While Collegiate Nation is known as a community of students who want to connect with other college students with real privacy without being tracked, the site also has a blog section where students can post anonymously or use any name they wish. "We want to make sure that all college students and especially our returning military on America's college campuses have the freedom to freely express themselves, uncensored, so we can learn from them about the realities of their lives," said Castillo-Bach. Students posting blogs on Collegiate Nation have the option to share their blog posts with their college friends only or to post their blogs so the entire world can read it.
So I've come up with a series of article ideas for their consideration:
Post #1: Why it's pathetically easy to steal any woman away from her pansy-assed-never-done-a-damned-thing-in-his-life-boyfriend.

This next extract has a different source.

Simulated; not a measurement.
{"material": "P4/ncc Sr₃SiO₅(101) on P2₁/m V₂O₅(001)", "family": "junctions of semiconductors and insulators", "design": {"substrate": "V2O5", "film": "Sr3SiO5", "fit": 1}, "method": "One abrupt interface between two stoichiometric slabs in vacuum, at 0 K, with the film strained to the substrate. Indices are on the axes of each space group's standard setting. Each crystal was relaxed beforehand in r²SCAN+rVV10 in VASP. The learned potential PET-MAD ranked its faces and endings, and with D3 chose the arrangement, and but for magnetic metals and some other magnets set the film's thinning and inner displacements and each slab's far face, which DFT holds as they are. r²SCAN+rVV10 in our DFT code (PAW, 480 eV, dipole correction) relaxed up to 6 Å on each side of the interface, and the same atoms of each slab alone, for up to three pairs of endings. The values are those of the pair with the highest work of separation less the cost of its two cuts, which is the potential's less what the bare slabs gain in DFT. Band edges are those of the unstrained bulk crystals in HSE06, plus any spin–orbit shift from r²SCAN in VASP, lined up by the atoms' potentials in each slab's middle, and followed to the interface along any field there.", "check_against_measurements": {"summary": "The valence offsets were compared with published measurements on 103 pairs, whatever face was measured, and the conduction offsets on 40, many of them derived from measured gaps. They were 0.91 and 0.93 eV off (root mean square). Half of the valence offsets were within 0.38 eV, but 19 missed by over 1 eV, and the worst by 3.9 eV. Sorted afterwards, those with a face that is said to be made neutral by a partly filled plane, or with a warning of a field, did no better than predicting no change, and those with a gap of over 6 eV were about 1.2 eV off. The work and the dipole are unchecked. About a fifth of the library was added after this comparison: most of its magnets, ordered alloys and semimetals, every crystal of over 24 atoms, and those with Pr, Nd or a noble gas.", "properties": {"valence offset": {"bar": 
and interface energies are unchecked. That comparison came before the search was made to favour stoichiometric faces, and a rerun of most of its cases was still worse than predicting none. The calculated gaps of GaN and AlN are 3.15 and 5.61 eV, against a measured 3.43 (Liu et al., MRS Proceedings) and 6.02 (Physical Review B 82, 075208, 2010). So these values are this method's, and aren't known to be a real contact's.", "properties": {}}, "notes": ["with one cell, the barrier is that of the arrangement found, and another search could give a different one", "every interface is clean and at 0 K; the search lets the outer 3 to 4 Å of each crystal mix, which for a reactive metal can take up most or all of the contact, as that may be only 11 Å thick", "the search is short and can miss the lowest arrangement, and the barriers have no image lowering or band bending", "the k-mesh is shifted to leave out the zone's centre, so states at a band's very edge aren't sampled; a negative barrier means that the Fermi level lies in the band, and its size is rough", "VASP supplied the band edges' small steps from the k-mesh to the true extrema, and the spin–orbit shift"], "electron_barrier_eV": 2.71, "hole_barrier_eV": 3.07, "hse06_band_gap_eV": 5.78, "interface_energy_J_per_m2": 3.55, "values_are": "means over the cells", "cells_without_a_result": 0, "barrier_standard_error_eV": 0.27, "barrier_standard_error_is": "from the 0.27 eV by which such a contact's cells usually scatter", "chemical_potentials_against_the_elements_eV": {"B": -1.32, "N": -1.32, "V": -0.41, "Ni": -0.2, "Ga": -0.41}, "cells": [{"contact_face": "(111)", "contact_strains_percent": [2.8, -5.6], "area_angstrom2": 55.4, "formula": "B90Ga16N90Ni35V12", "electron_barrier_eV": 2.71, "hole_barrier_eV": 3.07, "interface_energy_J_per_m2": 3.55, "rough_electron_barriers_at_the_semiconductors_upper_and_lower_faces_from_the_field_in_its_middle_eV": [2.78, 2.64], "k_mesh": [4, 4, 1], "largest_force_eV_per_angstrom": 0.11, "relaxation_settled": true, "thickest_mixed_layer_angstrom": 0.0, "contact_atoms": 63, "contact_atoms_over_3.6_angstrom_from_the_semiconductors": 43, "structure_from_the_learned_potential": {"lattice_angstrom": [[0.0, 7.227, 0.0], [-7.665, 0.0, 0.0], [-2.253, -3.657, 33.421]], "species": ["V", "V", "V", "V", "Ni", "Ni", "Ni", "Ni", "Ga", "Ga", "Ga", "Ga", "Ni", "Ni", "Ni", "Ni", "Ni", "Ni", "N", "N", "N", "N", "N", "N", "B", "B", "B", "B", "B", "B", "N", "B", "N", "N", "B", "N", "B", "B", "N", "N", "B", "B", "N", "N", "N", "N", "N", "B", "B", "B", "N", "B", "B", "B", "B", "N", "B", "B", "N", "B", "B", "N", "N", "N", "N", "B", "B", "N", "N", "B", "N", "N", "B", "B", "B", "N", "B", "N", "N", "N", "N", "N", "N", "N", "B", "B", "B", "B", "B", "B", "N", "N", "N", "N", "N", "N", "B", "B", "B", "B", "B", "B", "N", "N", "N", "N", "N", "N", "B", "B", "B", "B", "B", "B", "N", "N", "N", "N", "N", "N", "B", "B", "B", "B", "B", "B", "N", "N", "N", "N", "N", "N", "B", "B", "B", "B", "B", "B", "N", "N", "N", "N", "N", "N", "B", "B", "B", "B", "B", "B", "B", "B", "N", "B", "N", "B", "N", "N", "B", "N", "N", "B", "N", "B", "B", "B", "B", "N", "B", "B", "N", "N", "N", "N", "B", "B", "N", "B", "N", "N", "B", "N", "N", "B", "N", "B", "B", "B", "B", "B", "B", "B", "N", "N", "N", "N", "N", "N", "Ni", "Ni", "Ni", "Ni", "Ni", "Ga", "Ga", "Ga", "Ga", "Ni", "Ni", "Ni", "Ni", "V", "V", "V", "V", "Ni", "Ni", "Ni", "Ni", "Ga", "Ga", "Ga", "Ga", "Ni", "Ni", "Ni", "Ni", "V", "V", "V", "V", "Ni", "Ni", "Ni", "Ni", "Ga", "Ga", "Ga", "Ga", "Ni", "Ni", "Ni", "Ni"], "cartesian_positions_angstrom": [[-5.371, 6.755, -14.037], [-7.414, 3.143, -14.074], [-1.678, 6.768, -13.924], [-3.443, 3.163, -13.929], [-5.518, 1.913, -13.502], [-7.276, 5.524, -13.511], [-3.6, 5.417, -13.144], [-1.52, 1.805, -13.179], [-3.606, 0.8, -12.447], [-1.504, 4.406, -12.447], [-5.521, 4.184, -12.246], [-7.276, 0.567, -12.251], [-5.243, 6.564, -11.559], [-7.542, 2.936, -11.568], [-2.0, 6.627, -11.557], [-3.11, 3.013, -11.558], [-5.298, 1.929, -11.171], [-7.478, 5.539, -11.172], [-2.532, 6.254, -9.603], [-2.573, 2.636, -9.597], [-5.097, 6.243, -9.57], [-0.017, 2.62, -9.576], [-5.123, 2.656, -9.465], [-7.652, 6.268, -9.465], [-1.252, 5.524, -9.416], [-3.857, 1.914, -9.413], [-6.384, 5.505, -9.409], [-6.389, 1.892, -9.41], [-3.815, 5.578, -9.367], [-1.295, 1.952, -9.365], [-3.824, 4.494, -8.328], [-2.558, 3.601, -8.323], [-3.829, 0.854, -8.327], [-1.285, 0.87, -8.327], [-2.549, -0.015, -8.326], [-1.28, 4.47, -8.328], [-7.671, 3.591, -8.323], [-5.112, -0.019, -8.312], [-6.394, 4.47, -8.3], [-6.389, 0.861, -8.298], [-5.115, 3.621, -8.29], [-7.658, 0.01, -8.295], [-2.559, 2.7, -7.026], [-2.552, 6.308, -7.034], [-0.003, 2.694, -7.028], [-5.121, 6.305, -7.019], [-5.102, 2.696, -7.008], [-3.828, 1.791, -6.996], [-1.273, 5.408, -7.002], [-3.835, 5.42, -6.989], [-0.006, 6.323, -7.01], [-6.399, 5.404, -6.99], [-1.283, 1.802, -6.995], [-6.384, 1.799, -6.995], [-2.55, -0.003, -5.74], [-3.828, 0.898, -5.745], [-0.004, 3.611, -5.739], [-2.553, 3.609, -5.73], [-3.828, 4.514, -5.748], [-5.103, 3.607, -5.727], [-5.105, -0.002, -5.734], [-1.281, 4.516, -5.748], [-1.276, 0.902, -5.749], [-6.387, 4.504, -5.741], [-6.382, 0.902, -5.746], [-7.662, 0.002, -5.724], [-3.828, 1.805, -4.461], [-2.553, 6.326, -4.47], [0.005, 2.712, -4.472], [-6.379, 5.421, -4.462], [-5.102, 2.708, -4.463], [-2.556, 2.706, -4.465], [-3.822, 5.419, -4.459], [-1.279, 5.421, -4.459], [-1.273, 1.812, -4.462], [-5.099, 6.321, -4.469], [-6.381, 1.808, -4.459], [0.001, 6.317, -4.466], [-1.278, 4.517, -3.194], [-1.278, 0.903, -3.194], [-6.387, 4.517, -3.194], [-6.387, 0.903, -3.194], [-3.832, 4.517, -3.194], [-3.832, 0.903, -3.194], [0.0, 0.0, -3.194], [0.0, 3.613, -3.194], [-5.11, 0.0, -3.194], [-5.11, 3.613, -3.194], [-2.555, 0.0, -3.194], [-2.555, 3.613, -3.194], [0.0, 6.323, -1.916], [0.0, 2.71,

Post #2: Why "rip off your head and piss down your throat" is NOT a real threat, despite what any University Academic Behavior review board says.

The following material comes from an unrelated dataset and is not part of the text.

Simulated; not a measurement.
{"formula": "PtAs2", "space_group": "Pa-3", "property": "relaxed structure and ground state", "method": {"name": "LAK", "program": "VASP 6.6.1", "in_general": "The crystal is relaxed with density functional theory in VASP, a plane-wave PAW code, using LAK, a meta-GGA functional, with spin. DFT starts from a learned potential's guess (PET-MAD or PET-OMat) where that lies near the starting structure, and from the starting structure too where the guess goes far. A few collinear magnetic orders are tried wherever a moment survives, and the relaxation keeps the starting symmetry unless such an order lowers it. All this is at 0 K, for perfectly ordered crystals, without zero-point energy, spin–orbit coupling, a Hubbard U or long-range dispersion forces. VASP gives the energies, forces and stresses, and our own optimiser moves the atoms and the cell, with the stress corrected for the finite cutoff."}, "structure": {"cell": {"a": 6.091}, "sites": [["Pt", "4a", 0, 0, 0], ["As", "8c", 0.3847, 0.3847, 0.3847]], "relaxed_in": "LAK", "starting_structure": "a measured one from the Crystallography Open Database", "before_relaxation": {"space_group": "Pa-3", "cell": {"a": 5.967}, "sites": [["Pt", "4a", 0, 0, 0], ["As", "8c", 0.383, 0.383, 0.383]]}}, "values": {"volume_Å3_per_atom": 18.83, "density_g_per_cm3": 10.14, "formation_energy_eV_per_atom": -0.516, "band_gap_eV": 0.28, "least_direct_gap_eV": 0.96, "magnetic_order": "none"}, "measured": ["Measured at an unlisted temperature: a = 5.967 Å (Stassen and Heyding, Canadian Journal of Chemistry, 1968; COD 9012408). The relaxed volume is 6.4% larger. In the measured cell, the relaxed fractional coordinates put every atom within 0.02 Å of its measured place."], "notes_on_the_results": {"notes": ["Relaxed PtAs₂: space group Pa-3, 12 atoms in the primitive cell, 18.83 Å³ per atom, 10.14 g/cm³", "Neighbours: Pt has 6 As at 2.54 Å [PtAs₆ octahedron, angles 86 to 94°]. As has 1 As at 2.43 Å and 3 Pt at 2.54 Å.", "Formation energy: −0.516 eV per atom, from fcc Pt (space group Fm-3m, ferromagnetic in LAK, unlike the real metal) and grey As (space group R-3m).", "Magnetism: no moments survive from a start with parallel spins.", "Band gap (LAK): 0.28 eV, indirect, from a point near k = (0.38, 0, 0.36) to R. The least direct gap is 0.96 eV, at R. Here k is in the reciprocal axes of the conventional cell."]}, "run_times": {"this_calculation": ["VASP, LAK single point, 3 runs (12 atoms): from 3.0 min (3×3×3 k-mesh, spin-polarised, light settings) to 4.0 min (128 k-points) on 4 vCPUs (AMD EPYC), summing to 10 min.", "The learned potential PET-OMat, finite-difference Hessian to precondition DFT's relaxation (12 atoms): 8 s on 4 vCPUs (AMD EPYC).", "VASP, LAK relaxation (12 atoms, 54 k-points, 4 steps): 3.3 min on 16 vCPUs (AMD EPYC).", "VASP, LAK single point with band energies (12 atoms, 5×5×5 k-mesh, bands at 85 k-points): 4.9 min on 16 vCPUs (AMD EPYC).", "Together these used 2.9 vCPU-hours."]}}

Post #3: The post-9/11 GI Bill, or why I learned to stop worrying about paying for college and love killing people.
Post #4: You want fries with that? Why do college students with zero experience in the real world believe they deserve better (or anything.)
Post #5: Why being a 21-year-old freshman with a car is SO making it easy to get your 4-year high school girlfriend to go down on me.
Post #6: Have you ever met the ether bunny? You will. And 7 other dorm-friendly pranks.
Post #7 18 hours a week is not full-time when you're used to working 18 hours *per shift.*
Post #8: No, Doctor Smith, people will not stop hating America if we just ask them how we can be better for them.
Post #9: Yes, the "Black Student Union" is racist, when you get right down to it.
Post #10: The department of Wymyn's studies: the happy hunting ground for coeds with daddy issues who will soon be unemployable.
Post #11: Who's gayer, theater majors, art majors, or music majors?
Post #12: I don't care how many times you've taught Psych 101, my PTSD isn't something I'm going to talk to you about (unless it'll get me out of finals.) *This one worked, actually, in 1993, before I had PTSD!
Post #13: Editor of the Campus Newspaper? Wow, you must really want to make a *difference* in the world!
Post #14: On second thought, maybe it was a bit harsh to put the dean of humanities in a headlock when he corrected me for using the term "Sand Monkeys."
Post #15: Not everyone on campus who wears a man dress should be patted down at gunpoint before entering the building, but hey, whatever works.
Post #16: Every student who wears a burkha on campus is more confused than Jino, the Pilipino interpretive jazz dancer in my "Intro to Art" class.
Post #17: Anyone on campus wearing a shemagh or keffiyeh on campus, who didn't actually get theirs in Afghanistan, should be water boarded.
Post #18: Water boarding: Not just for GITMO, also fun at Frat parties when someone tries to keep their girlfriend from going home with me.
Post #19: Campus Student Conduct Review boards, or why I will no longer refer to the girls in my Wymyn's Studies work group as "Slampiece, Muffdiver & the One with the Moustache."
Post #20: "Welcome to campus! You daughter will be sleeping here!" and other fun signs to post on your lawn for freshman orientation
#21: Occupy whatever you want. I'm occupying your girlfriend.